Abstract
Accurate forecasting of hourly water demand is essential for effective and sustainable operation, and the cost-effective management of water distribution networks. Unlike monthly or yearly water demand, hourly water demand has more fluctuations and is easily affected by short-term abnormal events. An effective preprocessing method is needed to capture the hourly water demand patterns and eliminate the interference of abnormal data. In this study, an innovative preprocessing framework, including a novel local outlier detection and correction method Isolation Forest (IF), an adaptive signal decomposition technique Complete Ensemble Empirical Mode Decomposition with Adaptive Noise (CEEMDAN), and basic forecasting models have been developed.

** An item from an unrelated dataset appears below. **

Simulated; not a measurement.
{"material": "amorphous Ta₇₀Nb₁₈Bi₁₂ oxide", "family": "optical oxide films and glasses", "design": {"base": "Ta", "second": "Nb", "second_percent": 18, "third": "Bi", "third_percent": 12, "fourth": null, "fourth_percent": 0}, "nominal_atomic_percent": {"Bi": 3.55, "Nb": 5.33, "O": 70.41, "Ta": 20.71}, "method": "One cell of this glass, which learned potentials quenched from the melt and DFT then relaxed. One cell's values scatter about the glass's. Springs kept the hot anions from pairing. So fast a quench leaves more disorder than a real glass has, and the composition may really crystallise or unmix. VASP then calculated the cells in r²SCAN+rVV10 at one k-point, without spin. A cell counts as relaxed if no force is over 0.15 eV/Å. A learned potential proposes how the ions follow a strain or a field, and directions in which it slides are pinned. That can leave one cell's modulus a fifth too high. The moduli are Voigt's averages, an upper bound. Neighbours are counted within 1.32 times the cation's usual distance to its three nearest anions, and their means are over the cations. The mean bond length averages each kind of bond's median. The formation energy is from the elements' crystals and molecules, whose runs had their own cutoff and k-meshes, with no correction. The electrons' responses are plain r²SCAN's. The spectrum is of independent electrons on a finer mesh, with the empty bands raised by HSE06's shift. Tauc's line is fitted where α is 30,000 to 200,000 per cm, and no gap is given where it ends well below the cells' lowest transitions. The index is at 633 nm, from ε∞ in a finite field, with that spectrum's dispersion.", "check_against_measurements": {"summary": "Against measurements on dense films and bulk glasses of oxides and oxynitrides, this method's mean error, and its root-mean-square error in a change, were: density 1% low and 5% (45 cases); Young's modulus 18% low and 21% (29 cases); index 1% high and 3% (34 cases); dielectric constant κ 3% low and 37% (76 cases); Tauc gap 13% low and 23% (31 cases, and 1 with no value). Over amorphous materials of all sorts, they were 1% high and 2% for 50 bond lengths, and 1% high and 13% for 53 coordination numbers. No formation energy or thermal conductivity was compared.", "properties": {"density": {"bar": "met", "least_change_taken_as_resolved": "12%"}, "Young's modulus": {"bar": "missed, with an error in a change of 21% (23% among films), against a bar of 11% and 64% for predicting no change", "least_change_taken_as_resolved": "26%"}, "refractive index": {"bar": "missed, with an error in a change of 4.1% among films, against a bar of 3.5% and 19% for predicting no change", "least_change_taken_as_resolved": "7%"}, "dielectric constant κ": {"bar": "missed, with an error in a change of 37% (45% among films), against a bar of 15% and 90% for predicting no change", "least_change_taken_as_resolved": "57%"}, "Tauc gap": {"bar": "missed, with an error in a change of 23%, against a bar of 9% and 39% for predicting no change", "least_change_taken_as_resolved": "26%"}, "mean bond length": {"bar": "missed, with an error in a change of 2.7% among films, against a bar of 2% and 22% for predicting no change", "least_change_taken_as_resolved": "4%"}, "mean coordination number": {"bar": "missed, with an error in a change of 13% (15% among films), against a bar of 10% and 69% for predicting no change", "least_change_taken_as_resolved": "17%"}}}, "atoms_in_the_cell": {"Bi": 4, "Nb": 5, "O": 71, "Ta": 21}, "density_g_per_cm3": 7.458, "youngs_modulus_gpa": 88.902, "mean_coordination": 5.933, "mean_bond_length_angstrom": 2.023, "formation_energy_ev_per_atom": -2.843, "static_dielectric_constant": 21.679, "refractive_index": 2.203, "tauc_gap_ev": 4.173, "bulk_modulus_gpa": 75.381, "shear_modulus_gpa": 34.103, "electronic_dielectric_constant": 4.625, "hse06_gap_between_levels_at_gamma_ev": 4.354, "failures": [], "structure_from_the_learned_potential": {"cubic_cell_side_angstrom": 11.481, "positions_angstrom": {"Bi": [[1.043, 9.482, 0.89], [9.415, 8.875, 5.019], [11.442, 9.441, 8.102], [5.91, 4.992, 7.428]], "Nb": [[2.258, 0.287, 9.931], [2.918, 7.453, 8.035], [6.281, 10.323, 4.485], [10.897, 6.264, 9.028], [0.179, 0.176, 4.108]], "O": [[3.166, 2.109, 10.157], [0.879, 4.669, 1.175], [8.33, 6.151, 5.357], [6.615, 5.191, 3.079], [2.775, 6.321, 6.522], [1.012, 2.649, 2.994], [8.294, 6.911, 0.087], [10.697, 8.692, 1.581], [5.818, 5.202, 0.171], [10.64, 5.39, 7.282], [7.804, 1.936, 3.237], [8.259, 0.876, 6.972], [6.272, 2.744, 1.384], [3.028, 2.999, 5.239], [8.3, 7.613, 3.056], [9.485, 5.278, 9.805], [3.636, 0.831, 2.728], [9.729, 2.642, 8.511], [1.081, 4.807, 9.733], [7.581, 0.783, 9.398], [7.425, 3.412, 10.018], [3.269, 4.931, 11.189], [10.02, 3.017, 2.083], [10.277, 5.908, 2.151], [5.516, 7.875, 3.129], [8.515, 3.02, 5.604], [4.675, 7.597, 0.298], [1.56, 0.434, 7.939], [8.241, 4.317, 0.842], [2.036, 7.372, 1.203], [5.515, 6.174, 5.43], [10.097, 7.895, 8.849], [8.504, 0.971, 0.492], [2.329, 3.218, 7.779], [8.063, 4.471, 7.581], [8.035, 9.838, 9.781], [10.172, 11.321, 8.584], [4.078, 5.774, 2.189], [2.969, 9.204, 7.37], [7.072, 8.594, 5.134], [8.167, 9.609, 0.983], [4.705, 9.973, 5.466], [6.382, 0.628, 5.06], [2.85, 11.445, 0.231], [4.715, 7.43, 8.658], [1.011, 7.405, 8.294], [3.94, 3.408, 2.554], [11.252, 10.269, 5.186], [1.305, 5.19, 3.826], [4.167, 4.824, 8.918], [5.735, 11.1, 0.153], [2.767, 6.996, 9.997], [9.081, 9.548, 7.041], [10.104, 1.154, 4.319], [6.499, 6.009, 9.495], [3.436, 9.541, 1.865], [1.037, 10.227, 10.003], [2.768, 7.733, 3.788], [5.786, 10.618, 2.731], [3.844, 0.784, 6.74], [0.242, 7.495, 5.303], [0.642, 1.616, 9.953], [11.479, 6.845, 10.887], [3.79, 11.002, 9.119], [1.871, 0.823, 4.776], [10.423, 4.41, 4.525], [8.329, 10.715, 4.519], [6.238, 10.417, 7.631], [0.224, 2.001, 6.609], [0.535, 10.988, 2.448], [6.079, 2.799, 7.63]], "Ta": [[4.372, 10.591, 7.299], [1.526, 5.952, 0.025], [8.232, 2.519, 1.523], [8.069, 10.749, 8.102], [7.82, 5.223, 10.704], [3.911, 7.593, 2.183], [9.332, 7.436, 1.558], [2.169, 1.789, 6.552], [8.26, 1.264, 4.958], [2.716, 3.794, 9.548], [4.667, 6.355, 10.372], [9.313, 4.743, 6.068], [5.464, 4.397, 1.863], [11.223, 4.308, 2.787], [1.744, 6.63, 4.884], [11.128, 1.448, 8.389], [7.6, 10.853, 11.339], [7.719, 2.48, 8.439], [6.719, 6.828, 4.27], [4.329, 11.102, 1.489], [2.764, 2.362, 3.499]]}}, "structure_relaxed_by_dft": {"cubic_cell_side_angstrom": 11.156, "positions_angstrom": {"Bi": [[0.987, 9.628, 1.101], [9.346, 8.788, 4.416], [0.239, 9.443, 7.092], [5.415, 4.675, 7.145]], "Nb": [[2.231, 0.419, 9.702], [2.394, 6.995, 7.972], [6.066, 9.794, 4.302], [10.244, 5.993, 8.876], [0.205, 0.8, 4.118]], "O": [[3.117, 2.162, 10.149], [0.916, 4.438, 1.136], [8.006, 5.816, 5.482], [6.416, 4.948, 3.233], [2.184, 5.851, 6.421], [1.052, 2.581, 3.212], [7.944, 6.585, 11.134], [10.477, 8.48, 1.964], [5.643, 5.006, 10.967], [10.33, 5.16, 7.117], [7.582, 2.009, 2.948], [7.751, 0.737, 6.747], [5.947, 2.428, 1.146], [3.612, 2.805, 5.096], [8.096, 7.245, 2.926], [9.509, 4.619, 9.942], [3.937, 0.959, 2.596], [9.44, 2.699, 7.429], [0.982, 4.963, 9.404], [7.604, 0.526, 9.171], [7.587, 2.949, 10.085], [3.12, 4.9, 10.807], [9.734, 2.879, 1.746], [9.92, 5.667, 2.046], [5.433, 7.86, 3.286], [7.516, 3.006, 5.689], [4.657, 7.644, 0.265], [1.578, 0.425, 7.668], [7.613, 4.343, 0.982], [2.003, 7.177, 1.374], [5.261, 6.223, 5.545], [8.582, 6.614, 8.725], [8.503, 0.689, 0.503], [2.786, 2.983, 7.554], [7.594, 4.298, 7.933], [8.472, 9.408, 9.421], [10.059, 0.08, 7.922], [4.36, 5.775, 1.95], [2.53, 8.6, 6.918], [7.167, 8.338, 5.06], [8.141, 9.055, 0.866], [4.666, 9.334, 5.508], [5.892, 0.519, 4.757], [2.895, 0.002, 0.297], [4.283, 7.733, 8.407], [0.528, 7.358, 8.225], [3.905, 3.524, 2.357], [0.004, 10.363, 5.105], [0.985, 5.249, 3.754], [3.573, 5.241, 8.454], [5.766, 10.639, 11.012], [2.484, 7.1, 9.941], [9.181, 9.124, 6.671], [9.641, 1.353, 4.51], [6.034, 5.971, 8.906], [3.474, 9.429, 1.966], [0.704, 10.666, 10.209], [2.823, 7.508, 3.872], [5.924, 10.253, 2.471], [4.032, 0.263, 6.82], [0.139, 7.706, 5.363], [0.799, 2.315, 9.238], [10.827, 6.81, 10.833], [3.449, 10.311, 8.985], [2.232, 0.716, 4.593], [9.904, 4.057, 4.444], [7.986, 10.533, 4.29], [6.242, 9.652, 7.671], [0.65, 2.019, 6.031], [0.275, 0.004, 2.454], [5.67, 2.438, 7.937]], "Ta": [[4.344, 9.523, 7.413], [1.335, 5.95, 0.101], [7.943, 2.454, 1.072], [8.065, 10.246, 7.755], [7.589, 5.086, 9.992], [3.844, 7.511, 2.195], [9.069, 7.314, 1.341], [2.75, 1.481, 6.329], [7.645, 1.329, 4.682], [2.433, 3.683, 9.291], [4.458, 6.377, 10.079], [8.992, 4.325, 6.036], [5.604, 4.286, 1.636], [10.814, 4.159, 2.625], [1.524, 6.605, 4.833], [11.006, 1.672, 7.717], [7.642, 10.396, 10.858], [7.441, 2.252, 8.188], [6.588, 6.549, 4.321], [4.514, 10.872, 1.325], [2.972, 2.358, 3.393]]}}, "run_times": ["melt and quench on the learned potential PET-MAD-S 1.6 (with VASP's single points, to correct its pressure), 6 runs (101 to 102 atoms): 7,052 to 9,235 s each on 4 vCPUs (AMD EPYC).", "r²SCAN+rVV10 relaxation in VASP, 6 runs (101 to 102 atoms): 521 to 1,737 s each on 16 vCPUs (AMD EPYC, Intel Xeon).", "r²SCAN response to a field in VASP, 4 runs (101 to 102 atoms): 2,071 to 2,838 s each on 16 vCPUs (AMD EPYC, Intel Xeon).", "r²SCAN response to a field in VASP (again, by damped steps, as the Born charges had missed their sum rule), 4 runs (101 to 102 atoms): 2,809 to 7,561 s each on 16 vCPUs (AMD EPYC, Intel Xeon).", "r²SCAN+rVV10 force constants in VASP, 4 runs (101 to 102 atoms): 496 to 1,234 s each on 16 vCPUs (AMD EPYC, Intel Xeon).", "r²SCAN+rVV10 elastic constants in VASP, 6 runs (101 to 102 atoms): 986 to 1,469 s each on 16 vCPUs (AMD EPYC, Intel Xeon).", "HSE06 levels in VASP, 4 runs (101 to 102 atoms): 363 to 550 s each on 16 vCPUs (AMD EPYC).", "r²SCAN optical spectrum in VASP, 4 runs (101 to 102 atoms): 606 to 1,057 s each on 16 vCPUs (AMD EPYC, Intel Xeon)."]}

In order to compare a promising deep learning method Gated Recurrent Unit (GRU) as a basic forecasting model with the conventional forecasting models, Support Vector Regression (SVR) and Artificial Neural Network (ANN) have been used. The results show that the proposed hybrid method can utilize the complementary advantages of the preprocessing methods to improve the accuracy of the forecasting models. The root-mean-square error of the SVR, ANN, and GRU models has been reduced by 57.5%, 27.8%, and 30.0%, respectively. Further, the GRU-based models developed in this study are superior to the other models, and the IF-CEEMDAN-GRU model has the highest accuracy. Hence, it is promising that this preprocessing framework can improve the performance of the water demand forecasting models.
Highlights
Due to phenomena such as climate change, overpopulation, groundwater depletion, and energy tension, many water utilities around the world face stresses from societies and nature [1,2,3]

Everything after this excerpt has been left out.